* **Aim of the exercise**: Only the lines from the first line of the material below to the line containing "Sn & I4/mmm", inclusive, should be copied, each exactly as written.

* **Source material**:
crystal  space group  case  theory  remark  result
Cs2TeCl4IBr  I4mm  -  PBEsol  -  volume 34.6 Å³/atom
SrPb3S4  Pm-3m, No. 221  -  HSE06  doubtful: it includes the strain energy of another functional's geometry  energy of mixing from PbS and SrS in the Fm-3m structure -16.50 meV/atom
Pb3Sn2S3Se2  R3m, No. 160  1 GPa  SevenNet-0 (machine-learned potential)  without LO-TO splitting  highest zone-center phonon 219 cm-1
ScCoSi  P4/nmm, No. 129  cell parameters taken from LuCoSi  PBEsol+SOC  -  computed band gap 0.00 eV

First-principles data

Formula & Space group & Functional & Remark & Result & experiment \\
\hline
PtNi3Ge2Si2 & Pm & PET-OMat-S (machine-learned potential) & - & GH 55.21 GPa; Young's modulus (Voigt–Reuss–Hill average) 147.0 GPa & - \\
SnMg2GeN4 & Pc, no. 7 & PET-MAD-S 1.6+D3(BJ) (machine-learned potential) & - & GH 77.08 GPa; Young's modulus (Voigt–Reuss–Hill average) 195.8 GPa; Voigt-Reuss-Hill Poisson ratio ν_VRH 0.270; polycrystalline longitudinal sound velocity 7.120 km/s; polycrystalline transverse sound velocity 3.996 km/s; elastic Debye temperature θD 567.1 K & - \\
NiK2O2 & I4/mmm, no. 139 & PBEsol & - & GH 16.01 GPa; Young's modulus (Voigt–Reuss–Hill average) 41.17 GPa; stiffness matrix element C11 44.64 GPa; stiffness matrix element C12 21.38 GPa; stiffness matrix element C13 20.15 GPa; stiffness matrix element C33 85.90 GPa & - \\
Sn & I4/mmm & PBEsol & doubtful & GH 17.59 GPa; Young's modulus (Voigt–Reuss–Hill average) 45.75 GPa; stiffness matrix element C11 56.66 GPa; stiffness matrix element C12 28.28 GPa; stiffness matrix element C13 25.76 GPa; stiffness matrix element C33 72.87 GPa & Sn (body-centred tetragonal, I41/amd): shear modulus = 19 GPa; Sn (tetragonal, I41/amd): Young's modulus = 54.3 GPa (polycrystal) \\
Sn6In2CoAu & C2, no. 5 & PET-OMat-S (machine-learned potential) & - & GH 20.69 GPa; Young's modulus (Voigt–Reuss–Hill average) 54.73 GPa; Voigt-Reuss-Hill Poisson ratio ν_VRH 0.323; polycrystalline longitudinal sound velocity 3.110 km/s; polycrystalline transverse sound velocity 1.592 km/s; elastic Debye temperature θD 183.2 K & - \\
rock-salt PbSe & Fm-3m & LDA & - & GH 31.90 GPa; Young's modulus (Voigt–Reuss–Hill average) 80.83 GPa; stiffness matrix element C11 153.0 GPa; stiffness matrix element C12 10.23 GPa; stiffness matrix element C44 17.33 GPa; Voigt-Reuss-Hill Poisson ratio ν_VRH 0.267 & shear modulus = 26.2 GPa (isotropic average of measured elastic constants), Young's modulus = 64.3 GPa (polycrystal, PECS sintered, resonant ultrasound spectroscopy), C11 = 123.7 GPa (rock salt, 298 K), C12 = 19.3 GPa (rock salt, 298 K), C44 = 15.9 GPa (rock salt, 298 K), Poisson's ratio = 0.29 (300 K, ultrasonic pulse-echo) \\
NbAlCSi & R3m, no. 160 & SevenNet-l3i5 (machine-learned potential) & doubtful: it relaxed to a cell whose proportions differ from the given one's by over 8% & GH 52.93 GPa; Young's modulus (Voigt–Reuss–Hill average) 144.3 GPa; stiffness matrix element C11 243.6 GPa; stiffness matrix element C12 124.4 GPa; stiffness matrix element C13 134.5 GPa; stiffness matrix element C33 321.5 GPa & - \\
Ag2Cs2Br5I & Fmm2, no. 42 & PET-OMat-S (machine-learned potential) & - & GH 4.01 GPa; Young's modulus (Voigt–Reuss–Hill average) 10.71 GPa; Voigt-Reuss-Hill Poisson ratio ν_VRH 0.337; polycrystalline longitudinal sound velocity 1.886 km/s; polycrystalline transverse sound velocity 0.936 km/s; elastic Debye temperature θD 94.20 K & - \\
SiGe & P-6m2 & r2SCAN & - & GH 60.22 GPa; Young's modulus (Voigt–Reuss–Hill average) 146.0 GPa; stiffness matrix element C11 173.7 GPa; stiffness matrix element C12 49.71 GPa; stiffness matrix element C13 28.34 GPa & - \\
SnPbSc2O6 & R3, no. 146 & MACE-MPA-0 (machine-learned potential) & - & GH 54.87 GPa; Young's modulus (Voigt–Reuss–Hill average) 145.4 GPa; stiffness matrix element C11 237.1 GPa; stiffness matrix element C12 121.0 GPa; stiffness matrix element C13 89.78 GPa; stiffness matrix element C33 185.6 GPa & - \\
ScLiF4 & R-3m, no. 166 & PBE & - & GH 33.48 GPa; Young's modulus (Voigt–Reuss–Hill average) 86.61 GPa; stiffness matrix element C11 146.2 GPa; stiffness matrix element C12 59.64 GPa; stiffness matrix element C13 42.56 GPa & - \\
AgWK2Cl6 & Fm-3m, no. 225 & PET-MAD-S 1.6 (machine-learned potential) & - & GH 9.92 GPa; Young's modulus (Voigt–Reuss–Hill average) 26.97 GPa; stiffness matrix element C11 56.54 GPa; stiffness matrix element C12 19.68 GPa; stiffness matrix element C44 6.38 GPa & - \\
InSc2YN4 & Pmm2, no. 25 & PET-OMAD-S (machine-learned potential) & - & GH 117.1 GPa; Young's modulus (Voigt–Reuss–Hill average) 288.8 GPa; Voigt-Reuss-Hill Poisson ratio ν_VRH 0.233; polycrystalline longitudinal sound velocity 7.554 km/s; polycrystalline transverse sound velocity 4.456 km/s; elastic Debye temperature θD 636.7 K & - \\
Ti6CN5 & P2/m, no. 10 & GFN1-xTB (tight binding) & - & GH 108.6 GPa; Young's modulus (Voigt–Reuss–Hill average) 283.1 GPa & - \\
Rh2Sr3O7 & I4/mmm, no. 139 & MACE-MPA-0 (machine-learned potential) & - & GH 51.69 GPa; Young's modulus (Voigt–Reuss–Hill average) 136.1 GPa; stiffness matrix element C11 196.3 GPa; stiffness matrix element C12 80.92 GPa; stiffness matrix element C13 85.64 GPa; stiffness matrix element C33 219.1 GPa & - \\
AlGaAsSb & R3m, no. 160 & PET-OMat-S (machine-learned potential) & - & GH 32.89 GPa; Young's modulus (Voigt–Reuss–Hill average) 82.32 GPa; stiffness matrix element C11 106.5 GPa; stiffness matrix element C12 33.40 GPa; stiffness matrix element C13 26.67 GPa; stiffness matrix element C33 110.6 GPa & - \\
Ni4Co3Mn3 & P4mm, no. 99 & MEAM (force field) & - & GH 70.73 GPa; Young's modulus (Voigt–Reuss–Hill average) 187.3 GPa; stiffness matrix element C11 293.1 GPa; stiffness matrix element C12 97.16 GPa; stiffness matrix element C13 144.4 GPa; stiffness matrix element C33 243.1 GPa & - \\
AlCuCoTi & P4mm, no. 99 & MACE-MPA-0 (machine-learned potential) & doubtful: it relaxed to a cell whose proportions differ from the given one's by over 8% & GH 52.24 GPa; Young's modulus (Voigt–Reuss–Hill average) 139.8 GPa; stiffness matrix element C11 169.3 GPa; stiffness matrix element C12 127.5 GPa; stiffness matrix element C13 126.4 GPa; stiffness matrix element C33 204.7 GPa & - \\
Bi2O2Se & I4/mmm, no. 139 & PBE & - & GH 25.24 GPa; Young's modulus (Voigt–Reuss–Hill average) 68.25 GPa; stiffness matrix element C11 148.4 GPa; stiffness matrix element C12 67.57 GPa; stiffness matrix element C13 39.75 GPa & Young's modulus = 59.9 GPa \\
Ti2Ni2AlSb & R3m & PET-OMat-S (machine-learned potential) & - & GH 72.66 GPa; Young's modulus (Voigt–Reuss–Hill average) 180.7 GPa; stiffness matrix element C11 210.7 GPa; stiffness matrix element C12 68.05 GPa; stiffness matrix element C13 71.14 GPa; stiffness matrix element C33 215.3 GPa & - \\
NbScPb2O6 & Amm2, no. 38 & MACE-MPA-0 (machine-learned potential) & - & GH 44.26 GPa; Young's modulus (Voigt–Reuss–Hill average) 114.6 GPa & - \\
In2ScYN4 & Pmmm, no. 47 & PET-MAD-S 1.6 (machine-learned potential) & - & GH 114.6 GPa; Young's modulus (Voigt–Reuss–Hill average) 285.0 GPa; Voigt-Reuss-Hill Poisson ratio ν_VRH 0.244; polycrystalline longitudinal sound velocity 7.061 km/s; polycrystalline transverse sound velocity 4.110 km/s; elastic Debye temperature θD 579.7 K & - \\
Al2InSc4N7 & R3m, no. 160 & PET-OMat-S (machine-learned potential) & - & GH 120.4 GPa; Young's modulus (Voigt–Reuss–Hill average) 300.3 GPa; stiffness matrix element C11 384.2 GPa; stiffness matrix element C12 124.1 GPa; stiffness matrix element C13 86.39 GPa; stiffness matrix element C33 419.7 GPa & - \\
ordered AlSe0.75S0.25 & P3m1, no. 156 & PET-MAD-S 1.6+D3(BJ) (machine-learned potential) & - & GH 18.67 GPa; Young's modulus (Voigt–Reuss–Hill average) 47.06 GPa; stiffness matrix element C11 104.2 GPa; stiffness matrix element C12 29.21 GPa; stiffness matrix element C13 10.37 GPa; stiffness matrix element C33 34.45 GPa & - \\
DFT results

HSE06 run on Cu₃SrBa₂As₃ (R32, No. 155), R32 configuration, 58% heteroatomic pairs (remark: doubtful: it includes the strain energy of another functional's geometry) finished: energy relative to the R32 order with 67% unlike pairs = -1.377 meV/atom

Simulation summary

r²SCAN predicts that TaN (Fm-3m) (in shear on (001) along [110], other stresses relaxed) (remark: in r2SCAN the structure is unstable, or nearly so, even before it's strained) has a separation of the tantalum–nitrogen neighbours most extended by the load when sheared to 0% strain of 2.198 angstrom, a separation of the tantalum–nitrogen neighbours most extended by the load when sheared to 1.4% strain of 2.198 angstrom, a separation of the tantalum–nitrogen neighbours most extended by the load when sheared to 3.5% strain of 2.199 angstrom, a separation of the tantalum–nitrogen neighbours most extended by the load when sheared to 7% strain of 2.204 angstrom, a separation of the tantalum–nitrogen neighbours most extended by the load when sheared to 10.5% strain of 2.213 angstrom and a separation of the tantalum–nitrogen neighbours most extended by the load when sheared to 14% strain of 2.224 angstrom.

Simulation summary

Calculations on Ra2ZnSi [No. 194] with PBEsol yield a formation energy from the elements of -0.2 eV per atom.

* **Your solution**:
crystal  space group  case  theory  remark  result
Cs2TeCl4IBr  I4mm  -  PBEsol  -  volume 34.6 Å³/atom
SrPb3S4  Pm-3m, No. 221  -  HSE06  doubtful: it includes the strain energy of another functional's geometry  energy of mixing from PbS and SrS in the Fm-3m structure -16.50 meV/atom
Pb3Sn2S3Se2  R3m, No. 160  1 GPa  SevenNet-0 (machine-learned potential)  without LO-TO splitting  highest zone-center phonon 219 cm-1
ScCoSi  P4/nmm, No. 129  cell parameters taken from LuCoSi  PBEsol+SOC  -  computed band gap 0.00 eV

First-principles data

Formula & Space group & Functional & Remark & Result & experiment \\
\hline
PtNi3Ge2Si2 & Pm & PET-OMat-S (machine-learned potential) & - & GH 55.21 GPa; Young's modulus (Voigt–Reuss–Hill average) 147.0 GPa & - \\
SnMg2GeN4 & Pc, no. 7 & PET-MAD-S 1.6+D3(BJ) (machine-learned potential) & - & GH 77.08 GPa; Young's modulus (Voigt–Reuss–Hill average) 195.8 GPa; Voigt-Reuss-Hill Poisson ratio ν_VRH 0.270; polycrystalline longitudinal sound velocity 7.120 km/s; polycrystalline transverse sound velocity 3.996 km/s; elastic Debye temperature θD 567.1 K & - \\
NiK2O2 & I4/mmm, no. 139 & PBEsol & - & GH 16.01 GPa; Young's modulus (Voigt–Reuss–Hill average) 41.17 GPa; stiffness matrix element C11 44.64 GPa; stiffness matrix element C12 21.38 GPa; stiffness matrix element C13 20.15 GPa; stiffness matrix element C33 85.90 GPa & - \\
Sn & I4/mmm & PBEsol & doubtful & GH 17.59 GPa; Young's modulus (Voigt–Reuss–Hill average) 45.75 GPa; stiffness matrix element C11 56.66 GPa; stiffness matrix element C12 28.28 GPa; stiffness matrix element C13 25.76 GPa; stiffness matrix element C33 72.87 GPa & Sn (body-centred tetragonal, I41/amd): shear modulus = 19 GPa; Sn (tetragonal, I41/amd): Young's modulus = 54.3 GPa (polycrystal) \\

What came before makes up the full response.